Jeremy Warner in the Independent's business section has a more reasoned view. He admits that the Metronet fiasco has driven a coach and horses through two of the supposed benefits of the whole PPP approach to public works: that the private sector will do the work more efficiently/cheaply than the public sector, and that if it fails to do so, it will bear the cost. He observes that it seems that the City has, as usual, run rings around the public servants in putting the deal together.
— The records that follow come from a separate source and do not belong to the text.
| crystal | method | remark | hole barrier from the first layer into the second [eV] |
|---|---|---|---|
| GaAs$_{1-x}$Sb$_{x}$ (x = 0.1875)/In$_{x}$Ga$_{1-x}$As (x = 0.625) heterostructure, pseudomorphic on InP(001) | ML-HSE06 with spin–orbit coupling | this method failed a lab check | 0.2 |
| ZnTe/In0.0625Al0.9375As0.0625P0.9375 on GaAs(001) | ML-HSE06 with spin–orbit coupling | this method failed a lab check | 1.1 |
| In$_{0.75}$Ga$_{0.25}$As$_{0.1875}$P$_{0.8125}$/In$_{0.375}$Al$_{0.625}$As$_{0.6875}$P$_{0.3125}$ heterostructure, pseudomorphic on GaAs(001) | ML-HSE06 with spin–orbit coupling | this method failed a lab check | 0.1 |
| Si$_{0.84375}$Ge$_{0.0625}$Sn$_{0.09375}$/Si$_{1-x}$Ge$_{x}$ (x = 0.3125) heterostructure, pseudomorphic on Si$_{0.5}$Ge$_{0.5}$(001) | ML-HSE06 with spin–orbit coupling | this method failed a lab check | 0.0 |
| In$_{x}$Ga$_{1-x}$As (x = 0.1875)/In$_{x}$Al$_{1-x}$As (x = 0.375) heterostructure, pseudomorphic on In$_{0.625}$Al$_{0.375}$As(001) | ML-HSE06 with spin–orbit coupling | this method failed a lab check | 0.4 |
| Al$_{0.875}$Ga$_{0.125}$As$_{0.625}$P$_{0.375}$/Si heterostructure, pseudomorphic on GaAs(110) | ML-HSE06 with spin–orbit coupling | this method failed a lab check | -0.5 |
| In$_{x}$Ga$_{1-x}$As (x = 0.5)/In$_{0.5625}$Al$_{0.25}$Ga$_{0.1875}$As$_{0.0625}$P$_{0.9375}$ heterostructure, pseudomorphic on GaAs(001) | ML-HSE06 with spin–orbit coupling | this method failed a lab check | 0.7 |
| Al$_{0.0625}$Ga$_{0.9375}$As$_{0.625}$P$_{0.375}$/AlAs$_{0.3125}$P$_{0.625}$Sb$_{0.0625}$ heterostructure, pseudomorphic on Si$_{0.5}$Ge$_{0.5}$(001) | ML-HSE06 with spin–orbit coupling | this method failed a lab check | 0.4 |
| InAs/Zn0.0625Cd0.9375S0.9375Se0.0625 on Hg0.375Mg0.625S(001) | ML-HSE06 with spin–orbit coupling | this method failed a lab check | 1.5 |
| In$_{x}$Al$_{1-x}$As (x = 0.0625)/InAs$_{1-x}$P$_{x}$ (x = 0.8125) heterostructure, pseudomorphic on Si$_{0.03}$Ge$_{0.97}$(001) | ML-HSE06 with spin–orbit coupling | this method failed a lab check | -0.3 |
| Zn$_{x}$Cd$_{1-x}$Se (x = 0.4375)/InP heterostructure, pseudomorphic on InP(001) | ML-HSE06 with spin–orbit coupling | this method failed a lab check | -0.3 |
| In0.4375Ga0.5625As/Al0.125Ga0.875As0.6875Sb0.3125 on InP(001) | ML-HSE06 with spin–orbit coupling | this method failed a lab check | -0.3 |
| In$_{0.0625}$Al$_{0.9375}$As$_{0.6875}$P$_{0.3125}$/In$_{x}$Al$_{1-x}$P (x = 0.75) heterostructure, pseudomorphic on GaAs(001) | ML-HSE06 with spin–orbit coupling | this method failed a lab check | -0.1 |
| AlAs/Ge0.875Sn0.125 on GaAs(001) | ML-HSE06 with spin–orbit coupling | this method failed a lab check | -1.5 |
| Zn$_{x}$Cd$_{1-x}$Se (x = 0.5)/Si$_{0.375}$Ge$_{0.5625}$Sn$_{0.0625}$ heterostructure, pseudomorphic on GaAs(001) | ML-HSE06 with spin–orbit coupling | this method failed a lab check | -1.1 |
| In$_{x}$Ga$_{1-x}$As (x = 0.3125)/In$_{0.125}$Al$_{0.875}$As$_{0.6875}$P$_{0.3125}$ heterostructure, pseudomorphic on GaAs(001) | ML-HSE06 with spin–orbit coupling | this method failed a lab check | 0.7 |
| In$_{x}$Ga$_{1-x}$As (x = 0.75)/In$_{0.5625}$Ga$_{0.4375}$As$_{0.75}$Sb$_{0.25}$ heterostructure, pseudomorphic on InP(110) | ML-HSE06 with spin–orbit coupling | this method failed a lab check | -0.3 |
| In$_{x}$Ga$_{1-x}$As (x = 0.8125)/In$_{x}$Al$_{1-x}$Sb (x = 0.875) heterostructure, pseudomorphic on GaSb(001) | ML-HSE06 with spin–orbit coupling | this method failed a lab check | -0.7 |
| GaAs/In$_{0.125}$Al$_{0.6875}$Ga$_{0.1875}$As$_{0.875}$P$_{0.125}$ heterostructure, pseudomorphic on GaAs(110) | ML-HSE06 with spin–orbit coupling | this method failed a lab check | 0.4 |
| InP$_{1-x}$Sb$_{x}$ (x = 0.0625)/InAs$_{1-x}$P$_{x}$ (x = 0.625) heterostructure, pseudomorphic on InP(001) | ML-HSE06 with spin–orbit coupling | this method failed a lab check | 0.0 |
| Al$_{0.375}$Ga$_{0.625}$As$_{0.9375}$P$_{0.0625}$/Hg$_{x}$Zn$_{1-x}$S (x = 0.625) heterostructure, pseudomorphic on GaAs$_{0.3125}$P$_{0.6875}$(001) | ML-HSE06 with spin–orbit coupling | this method failed a lab check | 0.7 |
| In0.625Ga0.375As/Hg0.0625Mg0.9375S0.9375Te0.0625 on InP(001) | ML-HSE06 with spin–orbit coupling | this method failed a lab check | 1.5 |
| CdSe/GaAs on HgTe(001) | ML-HSE06 with spin–orbit coupling | this method failed a lab check | -1.0 |
| GaAs/In0.375Al0.625As on InP(001) | ML-HSE06 with spin–orbit coupling | this method failed a lab check | 0.5 |
| In0.75Ga0.25As0.4375P0.5625/GaAs0.625Sb0.375 on InP(001) | ML-HSE06 with spin–orbit coupling | this method failed a lab check | -0.6 |
| GaAs0.9375P0.0625/AlAs0.0625P0.9375 on AlAs0.5625P0.4375(001) | ML-HSE06 with spin–orbit coupling | this method failed a lab check | 1.0 |
| GaSb/In$_{0.5625}$Al$_{0.4375}$As$_{0.5}$Sb$_{0.5}$ heterostructure, pseudomorphic on AlSb(110) | ML-HSE06 with spin–orbit coupling | this method failed a lab check | 0.5 |
| Ga$_{0.4375}$Al$_{0.5625}$As$_{0.0625}$P$_{0.9375}$/In$_{x}$Al$_{1-x}$P (x = 0.0625) heterostructure, pseudomorphic on GaP$_{0.9375}$Sb$_{0.0625}$(110) | ML-HSE06 with spin–orbit coupling | this method failed a lab check | 0.2 |
| Al$_{0.375}$Ga$_{0.625}$As$_{0.3125}$P$_{0.375}$Sb$_{0.3125}$/Ge heterostructure, pseudomorphic on Ge(110) | ML-HSE06 with spin–orbit coupling | this method failed a lab check | -0.5 |
| In0.25Al0.125Ga0.625As/GaAs on GaAs(001) | ML-HSE06 with spin–orbit coupling | this method failed a lab check | 0.0 |
| InAs0.3125P0.6875/MgSe on InP(110) | ML-HSE06 with spin–orbit coupling | this method failed a lab check | 1.7 |
| Al0.875Ga0.125As0.0625Sb0.9375/In0.8125Al0.1875As0.875Sb0.125 on GaSb(110) | ML-HSE06 with spin–orbit coupling | this method failed a lab check | 0.2 |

To me, this last point -- that the private sector will try to bamboozle the public sector in these deals -- almost amounts to sufficient reason not to continue with the whole PPP approach. (I say "almost" because the Government has shown itself quite capable of playing fast and loose with contracts -- take a look at the experience of GNER with its contract to run the East Coast Main Line). There isn't much hope that the Government will abandon PPPs, but we should at least ask if there are any lessons that can be drawn from this episode.

One that occurs to me is that the Government should choose its partners carefully. Metronet isn't a real company -- it's a consortium put together by five engineering companies solely to bid on the Underground contracts. These shareholders all appear to have limited liability for Metronet's doings. Apparently the Government's negotiators either never heard of, or at any rate did not insist on, things like guarantees, deficiency agreements, covenants or even comfort letters that would have made the partners liable for Metronet's failings. In these circumstances, it was misleading for the Government ever to suggest that the private sector would be on the hook for any cost overruns. In fact, when you consider the huge sums that have already been paid to Metronet under the contract, it's likely that the losses incurred by the partners are quite limited -- and, of course, deductible from earnings elsewhere.

The next question is this: TfL, and particularly Mayor Ken Livingstone, never wanted this deal in the first place. Will the Government, which rammed it down their throats, now step in to defray the costs? I know which way I'm betting.